07-31-2008, 05:31 PM
|
#7
|
A car crash mind
Join Date: Aug 2005
Age: 36
Posts: 9,788
|
Re: Love is...
Quote:
Never experienced heartbreak, and hope to never experience it, but I know what it feels like... It sucks
|
How can you know what it feels like if you've never experienced it. I mean you contradicted yourself in the same sentence.
Ok though, poem time:
Quote:
Love is a mental illness
That chips away at your sanity
Playing games with your conscience
Altering your grip of reality
|
Ok ok, dark depressing start. Obviously hates love.
Quote:
Love is a desire;
A lust, a must, a want
Something no human has ever denied
Something no human has ever forgot
|
People deny love all the time. People also fall in and out of love and technically "forget" they ever loved people in the past.

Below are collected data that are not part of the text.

formula; symmetry; case; theory; result
Nb2Mo; P-3m1, no. 164; -; PET-MAD-S 1.6 (machine-learned potential); lowest optical-branch frequency at the BZ center (negative for an imaginary mode) 145.8 cm⁻¹
B2 CuZn; -; +2% biaxial strain in the (111) plane; MACE-MPA-0 (machine-learned potential); lowest optical-branch frequency at the BZ center (negative for an imaginary mode) 164.2 cm⁻¹
CaF2-type cobalt disilicide; -; at 5 GPa; MACE-MPA-0 (machine-learned potential); lowest optical-branch frequency at the BZ center (negative for an imaginary mode) 328.2 cm⁻¹
alpha-Ti; P63/mmc; at 6 GPa; MEAM (force field); lowest optical-branch frequency at the BZ center (negative for an imaginary mode) 176.6 cm⁻¹
2H-SiC; P63mc; -; GFN1-xTB (tight binding); lowest optical-branch frequency at the BZ center (negative for an imaginary mode) 232.7 cm⁻¹
Sc2AlN3; P-3m1, no. 164; -; GGA-PBEsol; "lowest optical-branch frequency at the BZ center (negative for an imaginary mode) 185.7 cm⁻¹; average lattice thermal conductivity at 300 K 22.84 W/mK; lattice thermal conductivity κ_⊥ (normal to c) at 300 K 23.36 W/mK; c-axis component of the lattice thermal conductivity tensor at 300 K 21.78 W/mK; mean phonon thermal conductivity κ_ph at 300 K, excluding phonon-isotope scattering 22.84 W/mK"
AlB2N3; I-4m2; -1% biaxial strain in the (100) plane; GGA-PBEsol; "lowest optical-branch frequency at the BZ center (negative for an imaginary mode) 331.0 cm⁻¹; average lattice thermal conductivity at 300 K 207.6 W/mK; lattice thermal conductivity κ_⊥ (normal to c) at 300 K 240.5 W/mK; mean phonon thermal conductivity κ_ph at 300 K, excluding phonon-isotope scattering 222.0 W/mK"
Mo2CAl; P-6m2, no. 187; -; SevenNet-l3i5 (machine-learned potential); lowest optical-branch frequency at the BZ center (negative for an imaginary mode) 122.2 cm⁻¹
MnTiI2Cl2 [C2/c, No. 15] by r2SCAN+U+rVV10 -> volume 29.2 Å³/atom
Sc6SnB10 [P-6m2], no spin by PBE -> calculated band gap 0.00 eV
TlPbO(NO2) [C2/m, No. 12] by PBEsol -> formation energy -0.67 eV/atom
Mn3NiN [P4/mmm] by r2SCAN -> largest atomic moment 3.40 μB, magnetisation 1.00 T, size of the spin polarisation at Fermi level 4 %, lead of parallel spins over the best other order -129 meV per magnetic atom
NiFe2S4 [Imma] by r2SCAN -> formation energy -0.54 eV/atom
Zr2VCo3 [R-3m, No. 166] by r2SCAN (remark: the magnetic order is undecided) -> net magnetic moment 0.00 μB/atom
LuVGe [I4/mmm, No. 139] by r2SCAN -> net magnetic moment 0.15 μB/atom
LaIrH6 [R-3m, No. 166] by r2SCAN -> formation energy -0.51 eV/atom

Calculated properties

ZrRhPdNi (Pmmm) | r2SCAN meta-GGA | electronic DOS in a window of about ±0.4 eV centered on the Fermi energy 0.591 states/eV per atom | spin polarisation near the Fermi level -38.04 % | largest on-site spin moment 0.413 μ_B
Hf2MoZn2 (Cmmm) | HSE06 hybrid DFT | electronic DOS in a window of about ±0.4 eV centered on the Fermi energy 0.518 states/eV per atom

{"formula": "LaIrAl₂", "sg": "No. 63", "case": "(001) face, 7.3 Å thick", "xc": "DFT-r2SCAN", "DOS within ~0.2 eV of EF [states/eV per atom]": 0.593}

We ran PBEsol on the (112̄0) face of HfNbN₂ in No. 187 (9.1 Å slab) (remark: doubtful: it includes the strain energy of another functional's geometry) and found that its specific surface energy is 2.67 J/m².
When the (010) face of RhWO₂S₂ in No. 65 (8.0 Å slab) is calculated with PET-MAD-S 1.6 (machine-learned potential), the specific surface energy is 0.98 J/m².
We ran PBEsol on the (110) face of double perovskite Ba₂ZnMoO₆ (5.8 Å slab) (remark: doubtful: it includes the strain energy of another functional's geometry) and found that its specific surface energy is 0.96 J/m².
We ran PBE on the (110) face of WPt in No. 123 (11.6 Å slab) and found that its specific surface energy is 2.63 J/m².
We ran MACE-MPA-0 (machine-learned potential) on the (100) face of ZrCuSiP in No. 129 (3.6 Å slab) and found that its specific surface energy is 1.40 J/m².
We ran r2SCAN+D3(BJ) on the (100) surface of KLaHf2O6 in I-42m (11.4 Å film) and found that its specific surface energy is 1.47 J/m².
We ran r2SCAN on the (10-11) surface of Hf3Sb2S3 in P-62m (10.0 Å film) (remark: doubtful: it includes the strain energy of another functional's geometry) and found that its specific surface energy is 0.54 J/m².
We ran PBE on the (0001) face of hexagonal Na₃Bi in No. 194 (9.6 Å slab) (remark: doubtful: it includes the strain energy of another functional's geometry) and found that its specific surface energy is 0.23 J/m².
When the (110) face of MnFeNi₂ in No. 47 (6.0 Å slab) is calculated with SevenNet-0 (machine-learned potential) (remark: not the ground state), the specific surface energy is 1.46 J/m².
When the (100) surface of Pt2GeSi in Pmma (4.9 Å film) is calculated with PET-OMat-S (machine-learned potential), the specific surface energy is 0.50 J/m².
When the (110) face of β-NiH (9.1 Å slab) is calculated with r2SCAN, the specific surface energy is 1.78 J/m².
We ran PBE on the (110) face of ZrTiN₂ in No. 123 (8.9 Å slab) and found that its specific surface energy is 1.23 J/m².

Simulation summary

| Crystal | Space group | Method | Cell volume per atom [Å³/atom] |
|---|---|---|---|
| FePd6Pt | Fm-3m | r2SCAN | 15 |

## MgNi₇Sn₈(BO₃)₁₆ (space group R3̄)
r²SCAN+U results
shear modulus: 92 GPa
Young's modulus: 235 GPa

## Fe₁₃Ga₃(100) slab (space group Amm2)
RPBE results
adsorption energy of N by RPBE: -0.40 eV

## Sc3Fe3InGa8 (space group Pm-3m)
DFT (r2SCAN) results
density: 6.77 g/cm³
energy above competing phases: 38 meV/atom
cohesive energy: 3.81 eV/atom
states at Fermi level: 0.41 per eV per atom

## cubic spinel zinc indate
HSEsol results
volume: 12.4 Å³/atom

{"compound": "RbTi2O4", "space_group": "C2/m, monoclinic", "method": "r2SCAN", "magnetic moment [μB per atom]": 0.00}
{"compound": "Ti9O17", "space_group": "C2/m, monoclinic", "method": "r2SCAN", "formation energy [eV per atom]": -3.28}
{"compound": "BiGe16Te15(0001) surface", "space_group": "R-3m, rhombohedral", "method": "r2SCAN+rVV10", "surface energy [J/m²]": 0.16}
{"compound": "Zr8OsW15O64", "space_group": "R3, rhombohedral", "method": "r2SCAN", "density [g/cm³]": 5.00, "energy above competing phases [meV/atom]": 61, "cohesive energy [eV/atom]": 6.62}
{"compound": "ScTaFe2", "space_group": "Fm-3m, cubic", "method": "r2SCAN", "magnetic moment [μB per atom]": 0.00}
{"compound": "KLa2Os2Ge2O", "space_group": "P4/nmm, tetragonal", "method": "a learned potential, on a structure that the potential relaxed and DFT didn't", "volume by a learned potential, on a structure that it relaxed and DFT didn't [Å³ per atom]": 22.05, "formation energy by a learned potential, on a structure that it relaxed and DFT didn't [eV per atom]": -0.901, "energy above rivals by a learned potential, on a structure that it relaxed and DFT didn't [meV per atom]": 234}
{"compound": "alpha-Sr2VO4", "space_group": "I4/mmm", "method": "SCAN", "density [g/cm³]": 5.31, "states at Fermi level [per eV per atom]": 0.24}
{"compound": "Ni15Zn12Al2As2", "space_group": "C2/m", "method": "r2SCAN", "density [g/cm³]": 8.31, "energy above competing phases [meV/atom]": 31, "cohesive energy [eV/atom]": 3.52, "states at Fermi level [per eV per atom]": 0.34}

Both those lines don't fit in with the rest of your poem, in the sense that love can be full of "lust", "must", and "want".
Quote:
Love is passion
A strong bond between two souls
A bond never to be broken
Only if one breaks it first
|
Last two lines don't fit well.
Quote:
Love is a game
Played hoping to win
But like all games, someone either cheats
Or gives up altogether
|
Again, far too "wah wah" for my liking. There's no real talent here, you're just writing like millions of others over a small insignificant event. I mean depressing or what. Someone always cheats or gives up in a game. Not really. I mean even the imagery isn't worked into it very well.
Quote:
Love is something that I once had
A mental illness, toying with my mind
All because of one boy
My mind is left with scars
|
Ya ok, entire thing doesn't really fit well with me because it's so generic, but hey, keep trying.